An Interview with Guy T. Williams, CEO of Gulf Coast Bank
The FDIC has a formal definition of the term “community bank,” namely a bank characterized by a narrow geographic reach and assets of up to $1 billion, but Guy T. Williams takes the word “community” to heart. Williams, CEO and Co-founder of Gulf Coast Bank, said his institution works closely with local businesses to get them the capital they need to get started or grow. On the public service side, the bank manages several innovative charity programs for local causes.
“What we focus on is small business lending, said Williams. “Loan rates are pretty much the same wherever you go, but with us, the service and support are better. The entire experience is better.”
Although “better” may be subjective, one fact bears out Williams’ claim: Gulf Coast Bank makes more SBA loans in the state than any other financial institution. In other words, it’s the largest lender of small business loans in Louisiana, and it has been for the last four years.
Funding is only part of the equation. “When someone starts a small business, an awful lot of handholding is necessary,” Williams said. “Entrepreneurs have great ideas and know how to run with them, but they’re not typically familiar with the financials. At Gulf Coast, we look at how we can make their business models make sense. Other banks don’t take the time to do that.”
When entrepreneurs come in with a business plan, the lender will walk them through things they may not have thought of or examined closely enough, everything from income versus expenses on the balance sheet to a marketing strategy to workers comp insurance. Sometimes, the entrepreneur might not even have a business plan, and the banker will offer guidance in creating one.
As for Gulf Coast Bank’s participation in the charitable arena, in March, it awarded $50,000 to ten local charities through a program called Community Rewards. Over 300 groups threw their hats in the ring, and the winners were those organizations that received the most votes from the public during a month-long voting period. The top winner? Looziana Basset Rescue.
“We were shocked that a dog rescue group took the top prize,” Williams said. “I thought a school would win first place. With parents, alumni and students, a school would have a natural voting base. But all the winners did a great job of getting out the vote. They showed that people care about their causes.”
Another charitable endeavor is Auctions in August. It’s akin to those silent auctions common at nonprofit events where guests compete for donated items by writing down bids on a sheet of paper. In Auctions in August, the items are divvyed up across the bank’s branches, and those donating the prizes can choose whichever cause they prefer. Gulf Coast’s branches are spread from New Orleans to Baton Rouge, but bidders can sort through the items they hope to acquire or the charities they wish to support online.

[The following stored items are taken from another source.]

Relaxed structures: Pnma Cr3C2(001) on F-43m ZnS(110)

4 cells of Cr3C2(001) on 3 of ZnS(110), with [100] along [001]; the film is strained by +2.1% and −1.1% in the plane and −0.2% along its normal. The learned potential PET-MAD placed the film on the substrate, for up to three pairs of terminations. DFT then relaxed up to 6 Å on each side of the interface, with the rest of the substrate held and the rest of the film rigid, and the same atoms of each slab alone.

The interface (32 C, 48 Cr, 30 S and 30 Zn atoms), relaxed in r2SCAN+rVV10:
140
Lattice="0 5.3705 0 -11.3925 0 0 0 0 43.2" pbc="T T F"
S -7.597 4.121 7.162
S -3.799 4.121 7.162
S -0.002 4.121 7.162
Zn -9.497 3.067 7.728
Zn -5.699 3.067 7.728
Zn -1.902 3.067 7.728
Zn -11.391 5.366 9.103
Zn -7.593 5.366 9.103
Zn -3.796 5.366 9.103
S -9.493 1.343 9.204
S -5.695 1.343 9.204
S -1.898 1.343 9.204
Zn -9.493 2.696 11.11
Zn -5.695 2.696 11.11
Zn -1.898 2.696 11.11
S -11.391 4.047 11.061
S -7.594 4.047 11.061
S -3.796 4.047 11.061
Zn -7.595 0 12.981
Zn -3.797 0 12.981
Zn 0 0 12.981
S -9.494 1.343 12.981
S -5.696 1.343 12.981
S -1.899 1.343 12.981
Zn -9.494 2.685 14.88
Zn -5.696 2.685 14.88
Zn -1.899 2.685 14.88
S -7.595 4.028 14.88
S -3.797 4.028 14.88
S 0 4.028 14.88
Zn -7.595 0 16.779
Zn -3.797 0 16.779
Zn 0 0 16.779
S -9.494 1.343 16.779
S -5.696 1.343 16.779
S -1.899 1.343 16.779
Zn -9.494 2.685 18.677
Zn -5.696 2.685 18.677
Zn -1.899 2.685 18.677
S -7.595 4.028 18.677
S -3.797 4.028 18.677
S 0 4.028 18.677
Zn -3.797 0.084 20.486
S -5.734 1.323 20.556
S -1.86 1.323 20.556
S -9.493 1.372 20.646
Zn -11.337 5.342 20.606
Zn -7.649 5.342 20.606
S -3.796 4.111 22.329
Zn -5.661 2.734 22.358
Zn -1.931 2.735 22.358
S -11.376 3.982 22.499
S -7.609 3.982 22.499
Zn -9.492 2.558 22.718
Zn -3.794 4.936 24.474
S -9.491 1.113 24.638
S -5.389 1.95 24.566
S -2.2 1.95 24.566
Zn -7.028 4.872 24.565
Zn -0.563 4.873 24.565
Cr -3.794 2.796 26.107
Cr -6.594 2.833 26.239
Cr -0.994 2.834 26.239
Cr -9.491 2.726 26.309
Cr -5.27 0.519 26.357
Cr -2.319 0.519 26.357
Cr -10.869 0.636 26.505
Cr -8.113 0.636 26.505
C -10.908 3.97 26.77
C -8.073 3.97 26.769
C -5.212 3.948 26.912
C -2.377 3.948 26.913
C -3.794 1.187 27.62
C -6.645 1.228 27.686
C -0.943 1.228 27.686
C -9.491 1.242 27.805
Cr -9.491 4.627 28.047
Cr -3.794 4.609 28.03
Cr -6.676 4.624 28.063
Cr -0.913 4.624 28.063
Cr -5.223 2.485 28.356
Cr -2.365 2.485 28.356
Cr -10.928 2.554 28.385
Cr -8.053 2.554 28.385
C -10.909 4.76 29.568
C -8.072 4.76 29.568
C -5.222 4.781 29.585
C -2.366 4.781 29.585
Cr -9.491 0.945 29.82
Cr -6.631 0.944 29.808
Cr -3.794 0.949 29.78
Cr -0.958 0.944 29.808
Cr -3.794 3.617 30.34
Cr -9.491 3.61 30.358
Cr -6.632 3.605 30.352
Cr -0.957 3.605 30.352
C -10.919 2.061 30.631
C -8.063 2.061 30.631
C -5.212 2.064 30.632
C -2.377 2.064 30.632
Cr -10.915 5.247 31.767
Cr -8.067 5.247 31.767
Cr -5.218 5.247 31.767
Cr -2.37 5.247 31.767
Cr -9.491 1.918 32.146
Cr -6.643 1.918 32.146
Cr -3.795 1.918 32.146
Cr -0.947 1.918 32.146
C -9.49 3.93 32.373
C -6.642 3.93 32.373
C -3.794 3.93 32.373
C -0.946 3.93 32.373
C -10.913 1.379 33.49
C -8.065 1.379 33.49
C -5.217 1.379 33.49
C -2.369 1.379 33.49
Cr -10.915 3.374 33.719
Cr -8.067 3.374 33.719
Cr -5.219 3.374 33.719
Cr -2.371 3.374 33.719
Cr -9.489 0.014 33.955
Cr -6.641 0.014 33.955
Cr -3.792 0.014 33.955
Cr -0.944 0.014 33.955
C -9.491 3.102 35.279
C -6.643 3.102 35.279
C -3.795 3.102 35.279
C -0.947 3.102 35.279
Cr -10.915 1.602 35.486
Cr -8.067 1.602 35.486
Cr -5.219 1.602 35.486
Cr -2.371 1.602 35.486
Cr -10.916 4.404 35.876
Cr -8.068 4.404 35.876
Cr -5.22 4.404 35.876
Cr -2.372 4.404 35.876
C -9.493 0.379 36.03
C -6.645 0.379 36.03
C -3.796 0.379 36.03
C -0.948 0.379 36.03

The strained slab of Pnma Cr3C2(001) alone (32 C and 48 Cr atoms), relaxed in r2SCAN+rVV10:
80
Lattice="0 5.3705 0 -11.3925 0 0 0 0 23.04" pbc="T T F"
Cr -9.489 2.673 6.672
Cr -6.641 2.673 6.672
Cr -3.793 2.673 6.672
Cr -0.945 2.673 6.672
Cr -10.914 0.645 6.874
Cr -8.065 0.645 6.874
Cr -5.217 0.645 6.874
Cr -2.369 0.645 6.874
C -10.913 3.977 7.082
C -8.065 3.977 7.082
C -5.217 3.977 7.082
C -2.369 3.977 7.082
C -9.489 1.212 8.11
C -6.641 1.212 8.11
C -3.793 1.212 8.11
C -0.945 1.212 8.11
Cr -9.489 4.606 8.368
Cr -6.641 4.606 8.368
Cr -3.793 4.606 8.368
Cr -0.945 4.606 8.368
Cr -10.913 2.553 8.717
Cr -8.065 2.553 8.717
Cr -5.217 2.553 8.717
Cr -2.369 2.553 8.717
C -10.914 4.739 9.887
C -8.066 4.739 9.887
C -5.217 4.739 9.887
C -2.369 4.739 9.887
Cr -9.489 0.931 10.158
Cr -6.641 0.931 10.158
Cr -3.793 0.931 10.158
Cr -0.945 0.931 10.158
Cr -9.489 3.607 10.704
Cr -6.641 3.607 10.704
Cr -3.793 3.607 10.704
Cr -0.945 3.607 10.704
C -10.914 2.055 10.976
C -8.065 2.055 10.976
C -5.217 2.055 10.976
C -2.369 2.055 10.976
Cr -10.914 5.234 12.115
Cr -8.065 5.234 12.115
Cr -5.217 5.234 12.115
Cr -2.369 5.234 12.115
Cr -9.49 1.905 12.494
Cr -6.642 1.905 12.494
Cr -3.793 1.905 12.494
Cr -0.945 1.905 12.494
C -9.489 3.917 12.72
C -6.641 3.917 12.72
C -3.793 3.917 12.72
C -0.945 3.917 12.72
C -10.912 1.366 13.838
C -8.064 1.366 13.838
C -5.216 1.366 13.838
C -2.368 1.366 13.838
Cr -10.914 3.361 14.067
Cr -8.066 3.361 14.067
Cr -5.218 3.361 14.067
Cr -2.37 3.361 14.067
Cr -9.488 0.001 14.303
Cr -6.639 0.001 14.303
Cr -3.791 0.001 14.303
Cr -0.943 0.001 14.303
C -9.49 3.089 15.627
C -6.642 3.089 15.627
C -3.793 3.089 15.627
C -0.945 3.089 15.627
Cr -10.914 1.589 15.834
Cr -8.066 1.589 15.834
Cr -5.218 1.589 15.834
Cr -2.369 1.589 15.834
Cr -10.915 4.391 16.224
Cr -8.067 4.391 16.224
Cr -5.219 4.391 16.224
Cr -2.371 4.391 16.224
C -9.492 0.365 16.378
C -6.643 0.365 16.378
C -3.795 0.365 16.378
C -0.947 0.365 16.378

The interface (32 C, 48 Cr, 30 S and 30 Zn atoms), relaxed in r2SCAN+rVV10:
140
Lattice="0 5.3705 0 -11.3925 0 0 0 0 43.2" pbc="T T F"
S -7.597 4.121 7.183
S -3.799 4.121 7.183
S -0.002 4.121 7.183
Zn -9.497 3.067 7.748
Zn -5.699 3.067 7.748
Zn -1.902 3.067 7.748
Zn -11.391 5.366 9.123
Zn -7.593 5.366 9.123
Zn -3.796 5.366 9.123
S -9.493 1.343 9.224
S -5.695 1.343 9.224
S -1.898 1.343 9.224
Zn -9.493 2.696 11.131
Zn -5.695 2.696 11.131
Zn -1.898 2.696 11.131
S -11.391 4.047 11.081
S -7.594 4.047 11.081
S -3.796 4.047 11.081
Zn -7.595 0 13.001
Zn -3.797 0 13.001
Zn 0 0 13.001
S -9.494 1.343 13.001
S -5.696 1.343 13.001
S -1.899 1.343 13.001
Zn -9.494 2.685 14.9
Zn -5.696 2.685 14.9
Zn -1.899 2.685 14.9
S -7.595 4.028 14.9
S -3.797 4.028 14.9
S 0 4.028 14.9
Zn -7.595 0 16.799
Zn -3.797 0 16.799
Zn 0 0 16.799
S -9.494 1.343 16.799
S -5.696 1.343 16.799
S -1.899 1.343 16.799
Zn -9.494 2.685 18.698
Zn -5.696 2.685 18.698
Zn -1.899 2.685 18.698
S -7.595 4.028 18.698
S -3.797 4.028 18.698
S 0 4.028 18.698
S -9.493 1.321 20.576
S -1.906 1.321 20.575
S -5.699 1.354 20.607
Zn -7.596 5.368 20.601
Zn -3.803 5.368 20.601
Zn -0.003 5.362 20.601
Zn -5.703 2.812 22.427
S -0.007 3.911 22.424
Zn -9.485 2.621 22.489
Zn -1.92 2.619 22.488
S -7.642 4.063 22.525
S -3.763 4.061 22.524
S -9.634 1.197 24.348
S -1.785 1.196 24.349
S -5.707 1.603 24.356
Zn -0.013 5.017 24.403
Zn -7.567 0.01 24.459
Zn -3.849 0.005 24.46
C -0.017 3.758 26.223
Cr -9.916 2.386 26.346
Cr -1.511 2.387 26.346
C -8.513 3.737 26.273
C -2.914 3.738 26.272
Cr -7.062 2.322 26.391
Cr -4.365 2.322 26.389
C -5.713 3.755 26.398
Cr -9.964 4.985 26.805
Cr -1.463 4.986 26.804
Cr -7.142 4.924 26.904
Cr -4.285 4.925 26.904
C -0.017 1.152 27.148
C -8.535 1.135 27.173
C -5.713 1.058 27.194
C -2.893 1.137 27.173
Cr -0.018 3.382 28.305
Cr -5.714 3.342 28.411
Cr -8.59 3.355 28.368
Cr -2.837 3.355 28.367
Cr -9.994 1.356 28.614
Cr -1.433 1.356 28.614
Cr -7.131 1.341 28.651
Cr -4.296 1.341 28.651
C -9.993 4.713 28.845
C -1.435 4.713 28.845
C -7.15 4.685 28.894
C -4.278 4.684 28.894
C -8.573 1.909 29.98
C -5.714 1.906 29.995
C -2.855 1.909 29.98
C -0.018 1.919 29.963
Cr -8.577 5.263 30.194
Cr -5.714 5.254 30.211
Cr -2.851 5.263 30.194
Cr -0.018 5.266 30.18
Cr -9.993 3.245 30.543
Cr -1.435 3.245 30.543
Cr -7.152 3.241 30.559
Cr -4.276 3.241 30.559
C -9.986 0.063 31.722
C -7.138 0.063 31.722
C -4.29 0.063 31.722
C -1.442 0.063 31.722
Cr -8.563 1.616 31.981
Cr -5.715 1.616 31.981
Cr -2.867 1.616 31.981
Cr -0.019 1.616 31.981
Cr -8.562 4.286 32.522
Cr -5.714 4.286 32.522
Cr -2.866 4.286 32.522
Cr -0.018 4.286 32.522
C -9.986 2.746 32.784
C -7.138 2.746 32.784
C -4.29 2.746 32.784
C -1.442 2.746 32.784
Cr -9.987 0.571 33.955
Cr -7.138 0.571 33.955
Cr -4.29 0.571 33.955
Cr -1.442 0.571 33.955
Cr -8.562 2.614 34.35
Cr -5.714 2.614 34.35
Cr -2.866 2.614 34.35
Cr -0.018 2.614 34.35
C -8.566 4.59 34.57
C -5.717 4.59 34.57
C -2.869 4.59 34.57
C -0.021 4.59 34.57
C -9.985 1.982 35.584
C -7.137 1.982 35.584
C -4.289 1.982 35.584
C -1.441 1.982 35.584
Cr -9.991 4.04 35.829
Cr -7.143 4.04 35.829
Cr -4.295 4.04 35.829
Cr -1.447 4.04 35.829
Cr -8.56 0.686 36.016
Cr -5.712 0.686 36.016
Cr -2.864 0.686 36.016
Cr -0.016 0.686 36.016

The strained slab of Pnma Cr3C2(001) alone (32 C and 48 Cr atoms), relaxed in r2SCAN+rVV10:
80
Lattice="0 5.3705 0 -11.3925 0 0 0 0 23.04" pbc="T T F"
C -8.566 3.659 6.716
C -5.718 3.659 6.716
C -2.87 3.658 6.716
C -0.022 3.658 6.716
Cr -9.99 2.327 6.85
Cr -7.142 2.327 6.85
Cr -4.294 2.327 6.85
Cr -1.446 2.327 6.85
Cr -9.99 4.896 7.212
Cr -7.142 4.896 7.212
Cr -4.294 4.896 7.212
Cr -1.446 4.896 7.212
C -8.566 1 7.427
C -5.718 1 7.427
C -2.87 1 7.426
C -0.022 1 7.426
Cr -8.566 3.355 8.769
Cr -5.718 3.355 8.769
Cr -2.87 3.355 8.769
Cr -0.022 3.355 8.769
Cr -9.99 1.326 8.979
Cr -7.142 1.326 8.979
Cr -4.294 1.326 8.979
Cr -1.446 1.326 8.979
C -9.99 4.694 9.232
C -7.142 4.694 9.232
C -4.294 4.694 9.232
C -1.446 4.694 9.232
C -8.566 1.885 10.324
C -5.718 1.885 10.324
C -2.87 1.885 10.324
C -0.022 1.885 10.324
Cr -8.566 5.242 10.55
Cr -5.718 5.242 10.55
Cr -2.87 5.242 10.55
Cr -0.022 5.242 10.55
Cr -9.99 3.213 10.934
Cr -7.142 3.213 10.934
Cr -4.294 3.213 10.934
Cr -1.446 3.213 10.934
C -9.99 0.027 12.082
C -7.142 0.027 12.082
C -4.294 0.027 12.082
C -1.446 0.027 12.082
Cr -8.567 1.58 12.34
Cr -5.719 1.58 12.34
Cr -2.87 1.58 12.34
Cr -0.022 1.58 12.34
Cr -8.566 4.249 12.882
Cr -5.718 4.249 12.882
Cr -2.87 4.249 12.882
Cr -0.022 4.249 12.882
C -9.99 2.709 13.144
C -7.142 2.709 13.144
C -4.293 2.709 13.144
C -1.445 2.709 13.144
Cr -9.99 0.535 14.315
Cr -7.142 0.535 14.315
Cr -4.294 0.535 14.315
Cr -1.446 0.535 14.315
Cr -8.566 2.578 14.71
Cr -5.718 2.578 14.71
Cr -2.87 2.578 14.71
Cr -0.022 2.578 14.71
C -8.569 4.554 14.929
C -5.721 4.554 14.929
C -2.873 4.554 14.929
C -0.025 4.554 14.929
C -9.989 1.945 15.943
C -7.141 1.945 15.943
C -4.293 1.945 15.943
C -1.445 1.945 15.943
Cr -9.995 4.003 16.189
Cr -7.147 4.003 16.189
Cr -4.299 4.003 16.189
Cr -1.451 4.003 16.189
Cr -8.564 0.65 16.376
Cr -5.716 0.65 16.376
Cr -2.868 0.65 16.376
Cr -0.02 0.65 16.376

In addition, Gulf Coast enjoys sponsoring the Zephyrs, New Orleans’ own minor league baseball team. For the Pack the Park event, the bank distributes free vouchers to schools and church groups for them to sell for fundraising. During the Fourth of July, it invites 500 veterans and their families to enjoy a game and eat for free.
“The Zephyrs are a wonderful family value,” Williams said. “We want to give them exposure so people can understand how great the games are.”
The roots of Gulf Coast Bank trace back to 1883 with the founding of another bank called American Savings. It collapsed during the savings-and-loan crisis a century later. Williams and his partner, Dieter Hugel, both already experienced bankers, purchased the bank in 1990 and started Gulf Coast.
“Unlike the recent subprime banking crisis, the S&L crisis wasn’t the fault of the banks it affected,” Williams said, explaining that it stemmed from a government decision to deregulate deposit rates. To survive, savings and loan institutions had to diversify into areas unfamiliar to them such as commercial lending, but many didn’t have the expertise to do so profitably and went bankrupt. Gulf Coast brought in that knowledge along with new sources of capital, and the new bank began to thrive.
“We’ve never had a money-losing year, not even during the recent subprime crisis,” Williams said. “Our bank never got into subprime lending. It always made sense to me to lend to people who can make their payments.”